Thursday, May 29, 2008

On May 29

On this day in ...
... 2007, in Bermuda, Dame Lois Browne-Evans (right), "a pioneer in many fields," died from a stroke 3 days short of her 80th birthday. In 1953, Browne-Evans became the 1st woman called to the bar of the island state. She became the 1st black woman to be elected a Member of Bermuda's Parliament " in the history-making 1963 election, in which adults who did not own property received the right to vote for the first time." In 1968, she became the 1st woman to lead an opposition party anywhere in the British Commonwealth; 30 years after that, she was named Bermuda's 1st woman Attorney General. "Her career," the Bermuda Sun wrote at the time of her death, "was defined by one in which she championed the rights of black and working-class Bermudians, who stood on the margins of power, back in the 50s and 60s."
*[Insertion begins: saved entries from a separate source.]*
Computed values

| compound | space group | functional | computed bandgap [eV] |
|---|---|---|---|
| CoIr<sub>6</sub>Rh<sub>5</sub> | Immm | DFT-r2SCAN | 0.00 |
| SrCoCl4 | I41/a | DFT-HSE06 | 4.78 |
| Cd<sub>2</sub>Ge<sub>2</sub>K<sub>2</sub>O<sub>7</sub> | P-31m | DFT-HSE06 | 3.67 |
| Cl<sub>6</sub>Cs<sub>2</sub>EuK | Fm-3m | DFT-HSE06 | 2.75 |
| ordered YSb<sub>0.2</sub>As<sub>0.8</sub> | I4/m | DFT-HSE06 | 0.00 |
| CsMnSbCl6 | P312 | r2SCAN+U+rVV10 | 3.74 |
| C<sub>13</sub>H<sub>12</sub>F<sub>3</sub>NO<sub>2</sub> | P2<sub>1</sub> | DFT-HSE06 | 4.40 |
| SrZnSbBr | R-3m | DFT-HSE06 | 0.69 |
| Ca<sub>3</sub>O<sub>6</sub>Sb | C2/m | DFT-HSE06 | 0.00 |
| CrO<sub>6</sub>Rh<sub>2</sub> | P-31m | DFT-HSE06 | 0.00 |
| C13H8Cl2N6O2 | P-1 | DFT-HSE06 | 2.66 |
| InZrTe | I4/mmm | DFT-HSE06 | 0.00 |
| Cl<sub>8</sub>CrCsRb<sub>2</sub> | P2/m | DFT-HSE06 | 0.00 |
| CH<sub>7</sub>ClCuN<sub>2</sub>O<sub>6</sub> | Pnma | DFT-HSE06 | 4.13 |
| Mg4P6N12S | I-43m | GW (G₀W₀@r2SCAN) | 7.12 |
| ordered Cs<sub>0.5</sub>Rb<sub>0.5</sub>Cl<sub>3</sub> | P2/m | DFT-HSE06 | 3.73 |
DFT results

Formula	Symmetry	System	Functional	Remark	Result	experiment
PtO2	-	2D sheet	optB88-vdW	-	EA 5.76 eV	-
YScAu2Pb2	P3m1	-	MS-PBEl	doubtful: the average over energy may be far from the value at the Fermi level itself, and can even change the other way	DOS within ~0.2 eV of E_F 0.225 states/eV per atom	-
ε-Bi2O3	Pccn	-	DFT-HSE06	-	calculated energy band gap 3.28 eV	Bi2O3 (phase not stated): band gap = 2.8 eV (n-type electrode)
Mo2Ir3Zn	P4/mmm	-	MACE-MPA-0 (machine-learned potential)	-	C44 164.9 GPa; polycrystalline Poisson's ratio ν (Hill average) 0.278; longitudinal wave speed c_L in a polycrystal 5.447 km/s; isotropic aggregate V_S 3.023 km/s; θ_D from elastic constants 409.2 K	-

DFT results

interstitial H near the SiO2/Si(110) interface, 5.2 Å into the amorphous SiO2 from interface 2, bonded to 1 O at charge +1, bonded to 1 Si at charge -1 / HSE06 hybrid DFT (remark: one site in one model; a metastable level; a lower state of another sort isn't counted; this method missed its lab check) / energy of the 0/-1 charge transition level above the valence-band maximum of silicon: 0.63 eV / EC − Et (0/-1, Si): 0.50 eV / 0/-1 CTL referenced to the VBM of amorphous SiO2: 4.22 eV / conduction band minimum of amorphous SiO2 minus the (0/-1) charge transition level: 3.25 eV
an N vacancy with added 2 H near the interface of Si3N4 on Si(001), 0.1 Å into the Si from interface 1 / TASK (remark: one site in one model; one charge is only metastable; the same calculation in HSE06 missed its lab check) / energy of the 0/-1 charge transition level above the valence-band maximum of silicon: 1.10 eV
O vacancy near the interface of HfO2/SiO2 on the (001) surface of Si, 0.9 Å into the amorphous SiO2 from interface 4, the lower (001) face of Si against SiO2, at a site bonded to 2 Si / HISS (remark: one site in one model; a metastable level in HSE06; not converged with the cell's size; the same calculation in HSE06 missed its lab check) / energy of the +2/+1 charge transition level above the valence-band maximum of silicon: 0.37 eV
vacant N site near the junction of Si4O5N2 with the (001) surface of Si, 0.4 Å into the amorphous Si4O5N2 from interface 1, at a site bonded to 3 Si / TASK (remark: one site in one model; the defect moves or rebonds away from this site; the same calculation in HSE06 missed its lab check) / energy of the +1/0 charge transition level above the valence-band maximum of silicon: 0.60 eV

... 1677, Cockacoesk, the weroansqua, or female ruler, of the Pamunkey tribe, and her son called "Captain John West," the weroance, or male ruler, of the Nansemond, signed The Treaty of Middle Plantation, referring to what is now Williamsburg, Virginia, part of the Chesapeake Bay area shown at left. By this treaty certain Native Americans -- "the Powhatan captives" -- held captive by English settlers were to be returned to their tribes. "Because this treaty is still in force, the Pamunkey and Mattaponi still pay "tribute" of game to the governor of Virginia each autumn."